All that should come back is the lines of the data below from the one containing "Bulk modulus (GPa) | n/a | n/a | 196 | n/a" to the one containing "Hf1 0 0 0.1438", inclusive, exactly as they stand.
::: Provided records :::
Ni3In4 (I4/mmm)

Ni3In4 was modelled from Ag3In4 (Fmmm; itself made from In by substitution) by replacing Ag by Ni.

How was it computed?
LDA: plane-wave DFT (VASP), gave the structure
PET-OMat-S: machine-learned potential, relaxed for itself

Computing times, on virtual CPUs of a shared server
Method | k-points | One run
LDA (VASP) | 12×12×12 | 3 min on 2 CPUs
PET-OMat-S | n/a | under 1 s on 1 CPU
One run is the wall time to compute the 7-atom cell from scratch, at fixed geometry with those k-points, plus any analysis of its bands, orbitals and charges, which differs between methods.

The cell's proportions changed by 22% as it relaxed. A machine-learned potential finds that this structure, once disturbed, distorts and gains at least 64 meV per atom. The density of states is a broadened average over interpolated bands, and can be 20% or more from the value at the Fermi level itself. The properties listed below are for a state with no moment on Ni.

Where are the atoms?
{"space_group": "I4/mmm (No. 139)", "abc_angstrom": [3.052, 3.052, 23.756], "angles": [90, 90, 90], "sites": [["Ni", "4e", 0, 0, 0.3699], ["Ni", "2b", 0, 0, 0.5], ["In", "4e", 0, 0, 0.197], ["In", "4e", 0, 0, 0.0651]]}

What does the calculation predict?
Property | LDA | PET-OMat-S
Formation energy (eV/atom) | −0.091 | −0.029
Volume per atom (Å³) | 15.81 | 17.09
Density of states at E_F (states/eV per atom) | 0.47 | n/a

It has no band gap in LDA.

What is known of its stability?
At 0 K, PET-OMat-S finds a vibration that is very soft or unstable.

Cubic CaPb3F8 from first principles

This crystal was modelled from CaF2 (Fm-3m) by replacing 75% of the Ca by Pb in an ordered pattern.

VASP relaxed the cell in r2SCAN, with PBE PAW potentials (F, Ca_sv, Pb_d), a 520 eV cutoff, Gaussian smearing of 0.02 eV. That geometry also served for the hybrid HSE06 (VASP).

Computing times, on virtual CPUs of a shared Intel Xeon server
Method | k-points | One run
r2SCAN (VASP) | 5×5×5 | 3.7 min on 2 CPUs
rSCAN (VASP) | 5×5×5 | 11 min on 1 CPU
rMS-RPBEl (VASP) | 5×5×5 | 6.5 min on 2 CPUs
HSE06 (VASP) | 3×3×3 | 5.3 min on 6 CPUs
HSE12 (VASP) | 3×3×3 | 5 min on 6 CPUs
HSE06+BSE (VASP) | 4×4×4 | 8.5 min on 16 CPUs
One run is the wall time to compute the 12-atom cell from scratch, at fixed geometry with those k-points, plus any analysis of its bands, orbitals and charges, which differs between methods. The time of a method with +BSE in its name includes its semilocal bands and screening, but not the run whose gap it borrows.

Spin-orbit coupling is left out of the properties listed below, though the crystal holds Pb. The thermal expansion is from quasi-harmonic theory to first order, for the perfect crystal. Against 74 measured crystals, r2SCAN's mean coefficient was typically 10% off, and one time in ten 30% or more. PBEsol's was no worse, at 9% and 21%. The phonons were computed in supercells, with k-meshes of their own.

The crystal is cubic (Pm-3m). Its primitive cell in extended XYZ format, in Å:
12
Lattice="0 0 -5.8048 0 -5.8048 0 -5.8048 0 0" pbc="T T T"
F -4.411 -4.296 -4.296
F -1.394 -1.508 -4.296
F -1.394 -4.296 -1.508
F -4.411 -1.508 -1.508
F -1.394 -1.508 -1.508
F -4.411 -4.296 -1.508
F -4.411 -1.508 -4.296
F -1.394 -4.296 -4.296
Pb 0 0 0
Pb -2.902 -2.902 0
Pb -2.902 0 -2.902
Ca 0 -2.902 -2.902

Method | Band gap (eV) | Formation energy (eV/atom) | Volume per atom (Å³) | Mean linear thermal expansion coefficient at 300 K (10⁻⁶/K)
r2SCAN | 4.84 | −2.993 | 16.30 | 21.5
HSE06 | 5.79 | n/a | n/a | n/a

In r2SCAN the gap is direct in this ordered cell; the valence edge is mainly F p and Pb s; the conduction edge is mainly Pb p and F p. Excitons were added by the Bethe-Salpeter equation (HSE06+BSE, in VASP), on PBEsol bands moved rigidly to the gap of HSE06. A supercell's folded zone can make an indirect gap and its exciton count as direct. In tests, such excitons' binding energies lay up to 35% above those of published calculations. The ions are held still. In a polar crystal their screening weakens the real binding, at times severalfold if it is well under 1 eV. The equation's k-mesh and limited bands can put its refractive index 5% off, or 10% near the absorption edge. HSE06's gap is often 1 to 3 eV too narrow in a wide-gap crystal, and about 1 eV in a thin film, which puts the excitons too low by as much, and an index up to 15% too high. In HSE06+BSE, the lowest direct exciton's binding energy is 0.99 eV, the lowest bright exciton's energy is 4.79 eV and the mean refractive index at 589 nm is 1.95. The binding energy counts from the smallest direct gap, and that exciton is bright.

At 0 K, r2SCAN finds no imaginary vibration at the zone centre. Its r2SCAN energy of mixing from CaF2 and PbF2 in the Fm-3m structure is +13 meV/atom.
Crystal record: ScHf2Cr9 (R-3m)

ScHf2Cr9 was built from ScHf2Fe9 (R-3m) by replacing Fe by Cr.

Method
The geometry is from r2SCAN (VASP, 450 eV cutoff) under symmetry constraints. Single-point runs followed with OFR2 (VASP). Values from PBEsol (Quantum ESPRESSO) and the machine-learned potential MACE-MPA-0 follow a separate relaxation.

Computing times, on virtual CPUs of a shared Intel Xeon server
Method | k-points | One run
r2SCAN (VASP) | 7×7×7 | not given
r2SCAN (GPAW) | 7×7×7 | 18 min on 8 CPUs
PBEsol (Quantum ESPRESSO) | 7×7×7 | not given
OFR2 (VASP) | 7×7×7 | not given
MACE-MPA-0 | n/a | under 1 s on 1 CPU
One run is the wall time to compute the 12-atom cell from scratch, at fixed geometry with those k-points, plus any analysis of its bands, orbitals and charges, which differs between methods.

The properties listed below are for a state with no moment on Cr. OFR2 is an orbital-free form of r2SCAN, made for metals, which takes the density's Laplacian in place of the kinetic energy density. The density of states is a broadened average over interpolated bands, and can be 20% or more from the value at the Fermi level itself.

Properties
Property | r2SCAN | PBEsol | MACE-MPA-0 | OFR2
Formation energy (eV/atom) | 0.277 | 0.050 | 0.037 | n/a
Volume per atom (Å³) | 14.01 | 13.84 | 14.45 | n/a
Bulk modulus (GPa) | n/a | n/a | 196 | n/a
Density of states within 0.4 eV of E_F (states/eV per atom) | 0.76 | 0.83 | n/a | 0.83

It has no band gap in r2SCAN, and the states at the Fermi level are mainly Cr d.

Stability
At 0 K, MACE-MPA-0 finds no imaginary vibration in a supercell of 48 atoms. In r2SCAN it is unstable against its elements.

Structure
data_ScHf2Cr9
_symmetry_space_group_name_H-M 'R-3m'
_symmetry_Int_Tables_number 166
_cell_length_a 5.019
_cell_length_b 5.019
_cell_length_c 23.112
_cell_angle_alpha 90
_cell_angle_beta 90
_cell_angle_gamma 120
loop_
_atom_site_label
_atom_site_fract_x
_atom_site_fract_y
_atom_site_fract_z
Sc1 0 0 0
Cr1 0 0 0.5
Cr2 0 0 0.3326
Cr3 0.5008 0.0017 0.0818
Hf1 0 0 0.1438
:::
::: Provided records :::
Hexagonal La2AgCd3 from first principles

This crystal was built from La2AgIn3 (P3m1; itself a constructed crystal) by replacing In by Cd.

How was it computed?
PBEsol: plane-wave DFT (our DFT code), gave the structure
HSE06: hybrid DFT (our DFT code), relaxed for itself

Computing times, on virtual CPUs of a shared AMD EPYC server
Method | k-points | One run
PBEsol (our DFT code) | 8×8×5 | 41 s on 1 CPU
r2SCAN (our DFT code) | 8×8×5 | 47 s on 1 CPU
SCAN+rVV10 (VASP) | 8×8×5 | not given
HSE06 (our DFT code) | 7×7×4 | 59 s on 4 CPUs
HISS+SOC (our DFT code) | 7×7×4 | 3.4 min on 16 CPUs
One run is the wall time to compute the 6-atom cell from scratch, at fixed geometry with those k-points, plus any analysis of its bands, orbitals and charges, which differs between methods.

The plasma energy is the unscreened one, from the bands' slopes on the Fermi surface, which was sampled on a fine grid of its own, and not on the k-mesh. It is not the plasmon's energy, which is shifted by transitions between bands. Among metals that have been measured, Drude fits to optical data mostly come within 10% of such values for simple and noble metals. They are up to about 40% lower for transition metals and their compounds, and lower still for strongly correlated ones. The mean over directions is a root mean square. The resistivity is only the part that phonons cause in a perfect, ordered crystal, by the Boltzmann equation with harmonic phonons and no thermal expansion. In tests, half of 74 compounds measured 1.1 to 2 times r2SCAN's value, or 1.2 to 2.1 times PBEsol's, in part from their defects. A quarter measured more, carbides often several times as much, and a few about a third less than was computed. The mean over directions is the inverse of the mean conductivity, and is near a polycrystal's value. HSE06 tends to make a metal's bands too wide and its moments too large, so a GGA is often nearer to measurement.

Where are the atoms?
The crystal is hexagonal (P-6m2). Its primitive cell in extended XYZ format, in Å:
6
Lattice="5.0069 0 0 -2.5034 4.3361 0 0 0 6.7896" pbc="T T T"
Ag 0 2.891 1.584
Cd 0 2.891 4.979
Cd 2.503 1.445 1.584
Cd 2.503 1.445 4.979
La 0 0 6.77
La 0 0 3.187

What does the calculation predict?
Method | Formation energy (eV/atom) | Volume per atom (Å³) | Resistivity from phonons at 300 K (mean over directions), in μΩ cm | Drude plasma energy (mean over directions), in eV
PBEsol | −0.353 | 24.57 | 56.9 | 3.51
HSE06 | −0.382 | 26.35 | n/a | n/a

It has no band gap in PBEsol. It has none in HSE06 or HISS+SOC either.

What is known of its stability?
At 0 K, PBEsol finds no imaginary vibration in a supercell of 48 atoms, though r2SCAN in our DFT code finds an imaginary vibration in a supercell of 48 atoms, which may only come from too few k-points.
:::
::: Provided records :::
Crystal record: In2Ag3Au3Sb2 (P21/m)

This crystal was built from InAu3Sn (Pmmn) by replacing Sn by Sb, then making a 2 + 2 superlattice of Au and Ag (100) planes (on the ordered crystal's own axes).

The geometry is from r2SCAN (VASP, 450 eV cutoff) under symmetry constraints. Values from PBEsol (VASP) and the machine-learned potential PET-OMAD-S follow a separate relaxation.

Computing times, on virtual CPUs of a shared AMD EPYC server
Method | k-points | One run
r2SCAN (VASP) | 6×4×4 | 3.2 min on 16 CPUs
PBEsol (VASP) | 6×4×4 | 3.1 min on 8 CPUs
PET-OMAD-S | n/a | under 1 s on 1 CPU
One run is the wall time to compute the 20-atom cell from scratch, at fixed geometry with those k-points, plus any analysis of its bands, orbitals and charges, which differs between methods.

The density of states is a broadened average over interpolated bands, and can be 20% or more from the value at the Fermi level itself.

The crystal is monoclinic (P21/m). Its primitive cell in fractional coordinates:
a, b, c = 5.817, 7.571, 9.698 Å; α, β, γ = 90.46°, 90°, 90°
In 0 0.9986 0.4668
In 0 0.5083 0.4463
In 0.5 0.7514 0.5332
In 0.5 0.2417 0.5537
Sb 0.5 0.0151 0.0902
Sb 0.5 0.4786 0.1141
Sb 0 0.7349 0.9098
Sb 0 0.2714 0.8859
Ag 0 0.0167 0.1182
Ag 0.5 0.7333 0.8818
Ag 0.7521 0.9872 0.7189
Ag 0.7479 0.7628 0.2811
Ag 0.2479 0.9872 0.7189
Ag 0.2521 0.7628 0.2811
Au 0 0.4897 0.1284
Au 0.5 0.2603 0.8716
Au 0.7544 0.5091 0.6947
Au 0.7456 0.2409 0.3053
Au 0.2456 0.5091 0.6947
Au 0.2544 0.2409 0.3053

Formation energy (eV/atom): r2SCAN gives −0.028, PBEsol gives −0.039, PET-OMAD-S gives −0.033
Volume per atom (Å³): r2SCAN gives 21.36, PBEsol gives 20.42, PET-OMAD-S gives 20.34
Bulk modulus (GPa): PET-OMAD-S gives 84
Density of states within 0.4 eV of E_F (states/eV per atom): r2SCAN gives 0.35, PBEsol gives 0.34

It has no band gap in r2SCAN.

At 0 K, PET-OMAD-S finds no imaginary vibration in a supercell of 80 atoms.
:::
▶ [The answer]:
Bulk modulus (GPa) | n/a | n/a | 196 | n/a
Density of states within 0.4 eV of E_F (states/eV per atom) | 0.76 | 0.83 | n/a | 0.83

It has no band gap in r2SCAN, and the states at the Fermi level are mainly Cr d.

Stability
At 0 K, MACE-MPA-0 finds no imaginary vibration in a supercell of 48 atoms. In r2SCAN it is unstable against its elements.

Structure
data_ScHf2Cr9
_symmetry_space_group_name_H-M 'R-3m'
_symmetry_Int_Tables_number 166
_cell_length_a 5.019
_cell_length_b 5.019
_cell_length_c 23.112
_cell_angle_alpha 90
_cell_angle_beta 90
_cell_angle_gamma 120
loop_
_atom_site_label
_atom_site_fract_x
_atom_site_fract_y
_atom_site_fract_z
Sc1 0 0 0
Cr1 0 0 0.5
Cr2 0 0 0.3326
Cr3 0.5008 0.0017 0.0818
Hf1 0 0 0.1438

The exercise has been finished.